Whomping the yak and beaming the gadget

Looking over Dave Barry’s column today in the IHT (here), I was dismayed that I am gender neutral by his analysis. [Because if you have one count of manhood and one of womanhood, what could you possibly be if not stuck in a gender warp of neutrality?] 
 
Barry makes the familiar point about male/female differences in shopping. He traces male goal-directedness (enter store, zero in on item, purchase, leave store) to prehistoric times where man would draw a piece of meat on the cave wall (a yak perhaps),  go out and whomp the yak (“making the purchase”),  come home and eat it.  I am just like that. I despise malls and am anxious when the first store doesn’t have exactly what I want. I want my yak to be there and waiting for me to whomp it. 
 
But there is his second point – about the manhood of acquiring  gadgets that are about as necessary as  a spare tire is for a tricyce. Barry describes his experiences with using a fancy new cell phone ineffectively (since men don’t read instruction manuals. Ever.). The goal?

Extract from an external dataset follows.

[r²SCAN+rVV10, with independent particles] rock salt titanium carbide (No. 225): film k at 193 nm = 2.26, 193 nm refractive index (RI) of the film = 1.61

To beam an email message to his pal standing two feet away (who attempts then to beam one back).
 
My history with gadgets is terribly dysfunctional, which, I suppose,  places me in the category of a stereotypical woman who prefers to work her dough with her hands and talk to people directly rather than through gadgets. Not only do I avoid gadgets, but when I buy them I don't use them. I acquired  a palm thingie back in November. I set it up on my desk in the study just to remind myself how stupid that purchase was. I hereby admit that I never even studied  all its special features.
 
So perhaps when I was getting my hair cut today I should have taken into account my newly established gender identity: half and half. Hmm, maybe I’ll start using more gadgets. Why is it that men have the better set of stereotypes in this equation?